GRASS PARROT FAMILY
By Emily Floyd, born Melbourne
Curator: Broached Commissions Location: TiTree Park, East Tower, Melbourne Quarter, Flinders St Melbourne Photographer: Peter Bennetts
This family of sculptural birds continues Floyd’s long-standing commitment to the history of childhood learning objects and sculptures that depict local fauna. The artwork has been designed to specifically engage Melbourne Quarter’s younger inhabitants. Playing with scale and perspective, Grass Parrot Family invites audiences to reimagine the city from the perspective of a child, learning from the environment and envisioning Melbourne Quarter's urban park as an outdoor classroom.
The sculptures are modelled on the Red Rumped Parrot (Psephotus haematonotus), also known as the red-backed parrot or grass parrot, a common bird of south-eastern Australia.
Emily Floyd acknowledges and pays respect to the Traditional Owners and Elders, past present and emerging, of the lands and waters on which Ti-Tree Garden stands; acknowledging Aboriginal connection to material and creative practice on these lands for more than 60,000 years, and their enduring presence and knowledge.
Melbourne-born Emily Floyd is a graduate of the sculpture program at RMIT University (1999), and has since become one of Australia’s most notable and exhibited artists. Creating sculpture, print and text-based work and public installations, Floyd is known for her ability to cleverly match ideas of social activism, public education and community engagement with a playful, modernist aesthetic. Floyd is represented by Anna Schwartz Gallery and has exhibited internationally including representing Australia at the 56th Venice Biennale (2015). Works by the artist are held in the permanent collections of the Museum of Contemporary Art Australia, Sydney; National Gallery of Victoria, Melbourne; National Gallery of Australia, Canberra; Queensland Art Gallery & Gallery of Modern Art, Brisbane; Victoria and Albert Museum, London; The British Museum, London and others.

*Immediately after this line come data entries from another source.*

PBEsol run on ZnMoF6 (R-3), (11-20) face, 10.4 Å thin film finished: total magnetic moment per atom = 0.25 μB/atom
SOGGA run on TaMoRuCoRh4 (Amm2) finished: average volume per atom = 13.5 Å3/atom
r2SCAN run on Zn5Pb3Si4 (P-43m) finished: density = 6.723 g/cm^3, mean distance to the closest neighbouring atom = 2.690 Å, cell parameter a = 6.399 Å, average distance from Zn to its 4 nearest neighbors = 2.726 Å, average distance from Pb to its 4 nearest neighbors = 2.867 Å
r2SCAN run on YScAuAg (F-43m), V_{Sc}⁰, periodic cell with 32 atoms finished: D(E) averaged from about 0.4 eV below to about 0.4 eV above EF = 0.690 states/eV per atom
PBEsol run on Rh2Sn (Pnma), (001) face, 8.0 Å thin film finished: D(E) averaged from about 0.2 eV below to about 0.2 eV above EF = 1.080 states/eV per atom
PBEsol run on CuAu-ordered CuAlS2, Co_{Cu}, on 1 of 16 sublattice sites finished: substitution energy = 1.11 eV
SevenNet-l3i5 (machine-learned potential) run on CaAg2Se2 (P-3m1), Sr substituting for Ca, 1 in 6 finished: substitution energy = -0.14 eV
sX-LDA run on Li2AgAsS4 (I-42m), (100) surface, 8.3 Å film finished: theoretical direct gap Eg,dir = 1.750 eV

Calculated properties

1. MgZr$_2$Co$_3$ in P4/mmm: DFT-r2SCAN mean Bader basin volume (Mg) 5.8 Å³, mean Bader basin volume (Zr) 14.3 Å³, mean Bader basin volume (Co) 20.3 Å³
2. RbCd$_4$As$_2$P in R$\bar{3}$m: r²SCAN+rVV10 mean Bader basin volume (Rb) 28.1 Å³, mean Bader basin volume (Cd) 22.2 Å³, mean Bader basin volume (As) 32.6 Å³, mean Bader basin volume (P) 26.4 Å³
3. La3Zn11 in Immm: DFT-r2SCAN mean Bader basin volume (La) 22.5 Å³, mean Bader basin volume (Zn) 18.4 Å³
4. W$_3$Mn$_{20}$C$_6$ in R$\bar{3}$m: DFT-r2SCAN mean Bader basin volume (W) 16.4 Å³, mean Bader basin volume (Mn) 10.3 Å³, mean Bader basin volume (C) 9.7 Å³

| crystal | space group | case | theory | remark | result |
|---|---|---|---|---|---|
| ErOBr | No. 129 | - | HSE06+D3 | 4f moments left out | magnetic moment 0.00 μB/atom |
| Ba2Mn2Bi2O | No. 194 | - | r2SCAN+rVV10 | - | magnetic moment 0.00 μB/atom |
| HgGeTeO6 | No. 149 | - | HSE06 | - | formation enthalpy -1.06 eV atom⁻¹ |
| Pd5Al3 | No. 55 | (031) face | r²SCAN | - | γ_surf 1.64 J/m² |
| ordered Hf0.25Ti0.75C | No. 65 | - | r²SCAN | - | second-highest principal plasma energy divided by the highest 0.98; solar absorption efficiency of a flat surface 50 %; daylight transmittance at a film thickness of 10 nm 27 %; plasmonic figure of merit −ε′/ε″ at 633 nm 0.00; R(633 nm) 47 %; variation of reflectance R with polarisation at 633 nm 0 points |
| LiSrIn4 | No. 63 | (100) face | r²SCAN | - | WF 3.62 eV |
| ScMgIn | P63/mmc | - | r2SCAN+rVV10 | - | formation enthalpy -0.39 eV atom⁻¹ |
| MgZn3Se4 | I-42m | - | r²SCAN | - | magnetic moment 0.00 μB/atom |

Simulation summary

Calculations on the (100) surface of CuMnVO4 (Cmcm) with r2SCAN+U yield a surface energy σ of 0.7 J m-2.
Computed values

BaScAuSe3 in P21/m
functional: DFT (PBEsol)
bulk modulus: 50 GPa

Calculated properties

Crystal; Case; Theory; Remark; Rh 3d5/2 core-level binding energy relative to E_F (calibrated against one experimental peak) [eV]; Binding energy offset of the rhodium 3d5/2 photoemission peak from the substrate's own peak [eV]
pristine rhodium (111) substrate; "surface Rh atom (bonded to 9 Rh, and to Ru of the adsorbate; level with the adsorbate-free surface's top heavy atom) beside intact adsorbed RuO4, adsorbed at a surface density of 1.01 × 10¹⁴ per cm²"; PBEsol ΔSCF on r2SCAN+rVV10 geometries; "its lab check passed, but had no case like this; partly dissociated, with a bond stretched by over 18%; at best metastable, as a reacted form is lower"; 307.07; -0.15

* tetragonal IrPtPd4Au2 (I4/mmm): hybrid DFT (HSE06) calculated band gap 0.00 eV
* monoclinic Mg4Ag2Au4InPb (P2/m): hybrid DFT (HSE06) calculated band gap 0.00 eV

First-principles data

Formula, Space group, System, Functional, Remark, Result
Cu1 Sn1 Tm1, P63/mmc, free carriers (electrons), r2SCAN+SOC, "The undoped crystal's own electrons and holes change the coefficient by 10 μV/K or more up to 10²¹ per cm³ at 300 K, up to 10²¹ at 600 K and up to 10²¹ at 900 K, and the second set's often at heavier doping and lower temperature too. Those values hang on the overlap, and on giving electrons and holes the same relaxation time. r2SCAN can close a real gap. In the DFT code and without spin-orbit coupling, HSE06 gives these bands no gap", Seebeck coefficient S at T = 300 K and doping concentration 1e+18 cm⁻³ -2 uV/K; Seebeck coefficient S at T = 300 K and doping concentration 1e+19 cm⁻³ -2 uV/K; Seebeck coefficient S at T = 300 K and doping concentration 1e+20 cm⁻³ -2 uV/K; Seebeck coefficient S at T = 300 K and doping concentration 1e+21 cm⁻³ -1 uV/K
sulvanite-type copper vanadium telluride, -, absolute temperature 600 K, r2SCAN+rVV10, -, cubic anharmonic force as a percentage of the harmonic force at classical thermal displacements 28; percentage contribution of four-phonon processes to the scattering of heat-carrying phonons 20; percentage of κ_lat carried by phonon coherences 2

At Melbourne Quarter, three of Floyd’s parrots – iconic within her practice – were curated into the landscape of the Urban Park, expanding on the theme of The Tempest and becoming props for children to engage with the history of the site, which before colonial times was an abundant garden, home to many varieties of plants and birds which were nurtured by Melbourne’s traditional owners.